I have no good answer for this dilemma. I’ve never posted on a topic before figuring out what I think about it. But, I think exposing the process is an important thing to do in a science blog (ok, semi-science blog). Science reports typically do not include the process, only the results. Yes, science reports include a “methods” section, which looks like a process; but it isn’t really. The methods section includes the tools the researchers used to measure the variables they are talking about in the report. It doesn’t talk about the thought process that led the researchers to use these particular tools, or to investigate the variables they chose to investigate. I think it creates the illusion that scientists have all the answers. We really don’t. Science is not about answers at all, it’s about questions. The more science you do, the more questions you have.
Which brought me back to the purpose of this blog, to why I started this blog. ‘Tis the season for reflection and taking stock, right?

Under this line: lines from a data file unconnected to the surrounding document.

Calculated properties

reaction Ni(Me-amd)2* + H* → Ni(Me-amd)* + HMe-amd* on Ni-terminated δ-Ni2Si(100) (axes b < a < c), HMe-amd: N,N'-dimethylacetamidine, Me-amd: N,N'-dimethylacetamidinate; harmonic transition-state theory on optB88-vdW//rev-vdW-DF2 (remark: the same calculation in rev-vdW-DF2 missed its lab check on barriers; the saddle is only one stage's, and another may be higher; the barrier may be far too high, as the path may not begin at the reactant's lowest pose; DFT didn't follow the whole path); common logarithm of the rate constant of the forward reaction in s⁻¹ per site, at 200 °C and unit coverages: 4.1; common logarithm of the rate constant of the forward reaction in s⁻¹ per site, at 300 °C and unit coverages: 5.7; common logarithm of the rate constant of the forward reaction in s⁻¹ per site, at 400 °C and unit coverages: 6.8; log10(k_rev/s⁻¹) at 300 °C, per site at unit coverages: 4.1
otherwise clean Ge(001)-2×1 in which one As atom replaces the first atom's dimer partner, reaction H* + H* → H2(g) (recombinative desorption) at neighbouring atoms of two dimers in one row (Ge-H and Ge-H), lateral cell area of 2.56 nm²; RPBE//r2SCAN+rVV10 (remark: r2SCAN+rVV10 missed its lab check on barriers); barrier height: 1.38 eV; backward barrier from the adsorbed products: 0.59 eV
second transition state in the aqueous cleavage of the Si-H bond of Si(OSiH3)3-H (a cluster model of silicon's native oxide) by H2F3⁻, 3 further explicit waters, etchant at 1 mol/L, associative path; at this point: Si-F forms and H transfer; B3LYP-D4/C-PCM; silicon–hydrogen separation along the bond to the leaving group: 1.491 Å; absolute value of the imaginary frequency: 101 cm⁻¹; internuclear distance of the nascent Si–F bond: 2.358 Å; angle between the forming bond and the leaving-group bond: 78 degrees
monoclinic HfO2 in P2_1/c, no. 14, Hf_i center, charge +2, atom: Hf with 7 O at 2.11 to 2.47 Å and 2 Hf at 2.55 to 2.78 Å, part of the defect; r2SCAN ΔSCF (remark: such values missed their lab check, which had only other elements; the frozen core may make Hf's shifts 10 to 20% too large); change in hafnium 4f binding energy from its perfect-crystal value: -1.46 eV; Hf 4f initial-state CLS vs. defect-free bulk: -0.84 eV; final-state term of the Hf 4f CLS (referenced to the defect-free bulk): -0.62 eV
hydroxylated monoclinic ZrO2(-111), with 4.5 bridging OH per nm², reaction O-H* + O-Hf(NEtMe)3* → (O)2Hf(NEtMe)2* + HNEtMe (later ligand exchange; following O-H* + Hf(NEtMe)4 → O-Hf(NEtMe)3* + HNEtMe; the grafted Hf is bonded to two O of the surface), 1.33 nm² cell; HSE06-D3(BJ)//r2SCAN+rVV10 (remark: r2SCAN+rVV10 missed its lab check on barriers; other bonds change too); overall activation energy, largest rise from any state to a later one, with desorption included: 1.49 eV
two-atom system of uncharged Pt and Pb in free space, Φ = V/VC, with VC the bare-nucleus Coulomb repulsion, lowest electronic state found; scalar-relativistic r2SCAN (remark: not checked against measurements; lacks spin-orbit coupling, which matters here); screening function at an interatomic distance of 1.2 Å: 0.00208; screening function at an interatomic distance of 1.3 Å: 0.00146; screening function at an interatomic distance of 1.4 Å: 0.00101; screening function at an interatomic distance of 1.5 Å: 0.000685; screening function at an interatomic distance of 1.6 Å: 0.000438; screening function at an interatomic distance of 1.8 Å: 0.000135
m-Hf0.5Zr0.5O2 (space group P21/c) with substitutional Gd at 3.12% and Ga at 3.12% of cation sites plus charge-compensating vacancies at 1.56% of O sites, fully relaxed, single Hf15Zr15GdGaO63 SQS; r²SCAN; mean strain-clamped static permittivity, electronic plus ionic: 19.0; smallest principal component of the clamped static dielectric tensor: 16.3; intermediate principal static κ at fixed strain: 19.7; largest eigenvalue of the static dielectric tensor at fixed strain: 20.9
one Bi atom on free-standing monolayer 1H-WS2 with two S vacancies, one in each face and as close as they can be, where it lands, in a periodic sheet of 79 atoms; r2SCAN+rVV10; HOMO energy referenced to vacuum at the atom-bearing face: -5.47 eV; energy of the lowest unoccupied state referenced to the atom-side vacuum level: -5.09 eV
CsHg2 intermetallic in Imma, no. 74, structure optimized with r2SCAN, axes chosen so that c > b > a; r2SCAN+SOC + Boltzmann transport with a constant mean free path (remark: not checked against measurements); Δρ⊥/ρ0 (orbital, averaged over three axes, Bλ = 100 T·nm): 1.9 %; Δρ⊥/ρ0 (orbital, averaged over three axes, Bλ = 1000 T·nm): 49 %; longitudinal orbital MR ratio [ρ(B) − ρ(0)]/ρ(0) at Bℓ = 100 T nm, three-axis mean: 1.1 %; longitudinal orbital MR ratio [ρ(B) − ρ(0)]/ρ(0) at Bℓ = 1000 T nm, three-axis mean: 24 %
CoSi (cobalt silicide) in P2_13, no. 198, (301) surface, outer planes as cut: Si/Si/Si2/Co at depths of 0.0/0.1/0.3/0.6 Å; optB88-vdW//rev-vdW-DF2 (remark: not checked against measurements); E_surf (at mid-range chemical potentials): 2.08 J/m^2
clean Si(100)-p(2×2) with buckled dimers, reaction SiMe3Cl → SiMe3* + Cl* (dissociative adsorption), lateral cell area of 1.18 nm²; r2SCAN+rVV10; zero-point energy correction to the activation energy from the adsorbed state: 0.01 eV; zero-point correction to ETS, with the separated reactants as the zero of energy: 0.03 eV; ZPE correction to the adsorption energy of the unreacted adsorbed state: 0.02 eV; ΔZPE of reaction (separated reactants → product): 0.04 eV
intermediate in the aqueous cleavage of the Si-N bond of Si(NHSiH3)3-NH2 (a cluster model of silicon nitride) by H2O2 (keeping its O-O bond), 3 further explicit waters, etchant at 1 mol/L, associative path; at this point: adduct; ωB97M-V/SMD//B3LYP-D4; Wiberg index of the scissile Si–N bond to the leaving group: 0.43; IAO-derived charge of the silicon center: 1.69 e; IAO charge on the leaving N: -0.77 e; Wiberg index of the Si–O bond just formed: 0.49
the second transition state in the aqueous oxidation of the Si-Si bond of SiH2F-SiH3 (a cluster model of silicon) by H2O2, 3 further explicit waters, etchant at 1 mol/L, multistep oxidation; at this point: 2 Si-O bonds form, Si-Si breaks, O-O breaks and 2 H transfers; B3LYP-D4/C-PCM; distance between the central Si and the leaving Si: 2.455 Å; absolute value of the imaginary frequency: 537 cm⁻¹; internuclear distance of the nascent Si–O bond: 2.940 Å; angle between the forming bond and the leaving-group bond: 101 degrees
the gas-phase oxidative addition Ir(C2H4)Cp + H2O → IrH(C2H4)Cp(OH); CCSD(T)//ωB97X-D3(BJ) (remark: the same calculation in ωB97M-V missed its lab check on transition metals' reaction enthalpies); ΔH_rxn at 298 K: -83.4 kJ mol⁻¹
bare (0001) face of ruthenium, (cyclopentadienyl)tris(dimethylamido)hafnium adsorbed on a full inhibitor layer of isopropanol (bound by iPrOH → C3H7O* + ½ H2; 3.8 per nm²), 1.57 nm² supercell, gas pressure 10 Pa; transition-state theory on rev-vdW-DF2//r2SCAN+rVV10 (remark: not checked against measurements; with estimated vibrations); log10 of the equilibrium fractional coverage of the molecular (non-dissociated) precursor state at 250 °C, ignoring its reactions: -10.9
RuAl intermetallic in Pm-3m, no. 221, Mo substituting for Al at the (112) antiphase boundary, fault vector 1/2[11-1], slid laterally off the ideal configuration; r²SCAN (remark: not checked against measurements; may be too low, as whole planes slid); segregation energy at the site closest to the fault plane (negative = bound): 0.089 eV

I started this blog in order to bring together two aspects of my life: my research (about children), and my parenting (of children). Being away from academia for a bit made me realize how entrenched I am in the academic narrative of writing a tidy little story to publish in a well-respected journal. I’ve been having issues with how little connection there seems to be between science and the supposed beneficiaries of science, namely, people. It started when I became a mom and realized how little of the parenting advice–the stuff that are geared towards actual parents–is based on research and science. Sure, a lot of it is based on really great psychologists’ vast experience with children. But most psychologists see children only when there’s a problem, and experience–or rather, our memory of our experiences–is rather inaccurate. Since then I’ve discovered that science generally is not well-communicated to “the public”. I think one of the problems is that in the traditional model, scientists only share the end results, not the process. As a reader, you can’t follow every thought-process of every scientist in the world. But, as a reader who has access to the internet, you hardly ever get to see a single thought-process of a single scientist. And this is exactly what blogs were invented for, right?
So, to summarize: I’m not sure how I feel about my son’s new year resolution; I want to connect my readers (all three of them) to science: not only the results, but also the process. Oh, and Happy New Year!
PS My son really got the hang of new year resolutions: as soon as there was a salad on the table he decided to change his resolution from tasting everything to tasting most of the things. Excluding the salad.